My dad once explained to me that some people cannot be happy unless they have something to be unhappy about. He told me this in response to my questions about some people at church. Some people were always mad at someone for something while simultaneously being happy in the Lord. I think it comes down to some people’s innate desire to be offended. Have you already thought of someone in your life that could be described this way? If not, is it possible that you’re that person in someone else’s life?
People are just too easily offended, or at least they would have you to believe they are. Don’t believe me? Then you weren’t paying attention during this past holiday season. I think “Happy holidays,” is the one of the few polite things you can say to someone and set him off. I’m glad I’ve made it through the season of e-mails telling me where I should and should not buy my family presents, because someone is offended that a store instituted a policy to try to not offend someone. Granted, you would have to have really thin skin and possibly be quite an egomaniac to be truly offended by a polite, “Merry Christmas,” but the same could be said about the other side, too. There are far too many Christians and non-Christians that get their undies in a bunch over things that shouldn’t greatly affect one’s life.
That used to be me, and left unchecked, it can be me. However, I used to be a lot more easily offended than I am now. I didn’t realize it about myself, as many don’t, but I was reminded last week that I truly was. Maybe I knew I was easily offended, but I justified it by knowing I was right, and therefore I should have been offended. I was reminded while being too lazy to find the remote and change the channel. My Wife and Kids came on, and my brain instinctively told me to change it. Cooler and lazier heads prevailed, though, so it stayed on. Now, that show is stupid. I only found it mildly amusing, and that should have been my reason for no longer watching it, but it wasn’t. I didn’t know for sure, but I knew it had offended me, and I had quit. As luck would have it, the very last episode I ever watched was on that day, and I was reminded of the turd I once was.
It did not take much to get me upset when discussing two particular issues, and I was quite content being upset. I’ve always fancied a good argument (or as adults like to say, “debate”), and there has always been something subtly pleasing to me about being angry. It sounds weird, but it’s true. I think it’s because anger made me feel like I was right and everyone else was wrong. If I was wrong, I wouldn’t have been so angry. Right? Of course, right. So what were the issues that got me all riled up? Insulting my religion or my politics. As I look back, insulting someone from the Republican party was nearly as offensive to me as insulting Jesus. In this specific instance – the one from My Wife and Kids – Damon Wayans said his son was dumb, but not George W dumb. When I heard it last week, I laughed out loud – not because I think that joke is particularly funny, but because I was embarrassed by how easily “offended” I was.

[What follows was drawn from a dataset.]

First-principles data

* underdense amorphous InGaZnO4 of density 5.53 g/cm³, O atom (neighbours In at 2.12 Å (which has 4 O), In at 2.13 Å (5 O), In at 2.16 Å (5 O), Zn at 2.29 Å (4 O); 2.56 Å from the defect) at interstitial H (charge -1; as H on metal; nearest metals Zn at 1.6 Å, In at 2.0 Å, Zn at 3.2 Å, Zn at 3.3 Å and In at 3.7 Å): LAK on r2SCAN geometries (remark: such values missed their lab check; a learned potential made the glass; usually not the lowest form at this charge) quadrupole coupling C_Q of ¹⁷O 3.67 MHz, field-gradient asymmetry η 0.61
* amorphous SiO2 film surface with an areal OH density of 4.1/nm², reaction O-H* + Hf(NMe2)4 → O-Hf(NMe2)3* + HNMe2 (Hf(NMe2)4 = tetrakis(dimethylamido)hafnium) at a full inhibitor layer of tris(dimethylamino)(methyl)silane (bound by SiMe(NMe2)3 + H* → SiC5H15N2* + C2H7N; 1.4 per nm²), less one molecule per cell,, 1.45 nm² periodic slab, gas held at 10 Pa: transition-state theory on optB88-vdW//r2SCAN+rVV10 (remark: not checked against measurements; an upper limit; one patch of a glass that a learned potential made; other bonds change too; the slab has a lower form; with estimated vibrations) log10 of the net rate per site in s⁻¹, ignoring competing reactions (150 °C) 4.1, log10 of the net rate per site in s⁻¹, ignoring competing reactions (250 °C) 4.1, log10 of the net rate per site in s⁻¹, ignoring competing reactions (350 °C) 4.0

There are other things people get faux offended about, of course. I don’t want to dive into all of them, though, for fear I would mention any of your silly overreactions and have you think I’m picking on you specifically. But you should check yourself when you get offended. Was the thing said or done truly offensive, or is it a hot button issue for you that you need to be offended by? Do you just need to scream and be angry about something? Did it really hurt, or are you thinking of ways it could have possibly hurt so that you have something to talk about? And even if you find that you are truly offended, did you act like an adult or a child in your reaction?